I listened to a very educational talk by Maggie Koerth-Baker about our energy future. She wrote a book: "Before the Lights Go Out: Conquering the Energy Crisis Before it Conquers Us". It was a great talk and I took the liberty of distilling more of the salient points. This is part 2.

"Shared systems, like our transportation infrastructure and the infrastructure of how your house is built, all end up influencing how you use energy and the decisions that we make. The average American uses twice as much energy as the average European, but it's got nothing to do with Europeans being better than we are or more moral. It's because their infrastructures are set up in a way that it's easier for them to make these choices, often without having to think about it. The example I use is that I live in Minneapolis. I live right near a bus line that takes me anywhere in the city. Between that and a great bicycle infrastructure, my husband and I get away with only having one car between the two of us. But if I went down to Kansas City, they don't have a bus system like mine. They don't have that transportation oriented bicycle path system. So if I said, "You should just own one car and you should drive less," I'm telling them, "You can't access your job very easily. You can't get to the services you need and want. You can't participate in your community in the way that you want to participate." That's not fair.

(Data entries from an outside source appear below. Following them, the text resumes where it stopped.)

Compound, Symmetry, Case, Theory, Result
Cr₄Nb₄CN₃, Amm2, "neutral native C interstitial (Cᵢ), supercell of 24 atoms", PBEsol, density of states within about 0.4 eV of the Fermi level 0.413 states/eV per atom
HfYP₂, R-3m, -, PET-MAD-S 1.6 (machine-learned potential), formation energy -1.62 eV/atom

Sc$_4$C$_3$ (space group I-43d) by G0W0@r2SCAN => theoretical E$_g$^dir (G0W0+SOC) 1.04 eV, theoretical ΔE$_g$ (direct minus fundamental, SOC-corrected G0W0) 0.00 eV
KBa$_2$GaO$_4$ (space group Pnma) by HSE06 hybrid DFT => theoretical bandgap 4.99 eV
HgZn$_2$Al$_2$ (space group Immm) by r2SCAN+rVV10 => modulus of rigidity (G) 11 GPa, Young's modulus 31 GPa
GaRh$_3$O$_6$ (space group Pc) by r2SCAN meta-GGA => signed distance to the hull of all other phases (positive above) 26 meV per atom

The electric infrastructure is not a perfect system. It evolved, rather than was designed, pieced together from this little patchwork of individual grids that weren't connected to each other in some cases until the 1970s. We haven't had a national grid system for very long. All of these grids came together with priorities of being built quickly and being built cheaply, with the priority of being the best system it could be or to plan for the future. A system that evolved to be used with coal, natural gas, nuclear power and hydroelectric power, all of which to varying degrees can be controlled. Wind and solar are different. You can't ask that wind farm to make more electricity. The grid is not a stable system. There is no storage. We have to balance supply and demand, perfectly every minute of every day, forever, and all manually. If we have too much wind and no demand for it, we can't do anything with it.

There are ways to store energy that don't involve building giant batteries. One of those things is called pumped hydro. You build a couple of reservoirs at different elevations. At night, when electricity is really cheap because there's not much demand for it, you use electricity to pump water up from the lower one to the higher one. The next day when demand is rising, you run that water down the hill and create electricity. One of the fun things about wind is that in a lot of places where we get most of wind from in the US, wind blows more at night than it does during the day, but electricity demand is lowest at night than at any other time. Another thing is called compressed air energy storage. At night you use the wind turbines to generate electricity that powers an air compressor, which fills porous rock underground with compressed air. The next day when wind demand rises, you basically just run the system backwards and let that compressed air out, which runs a generator."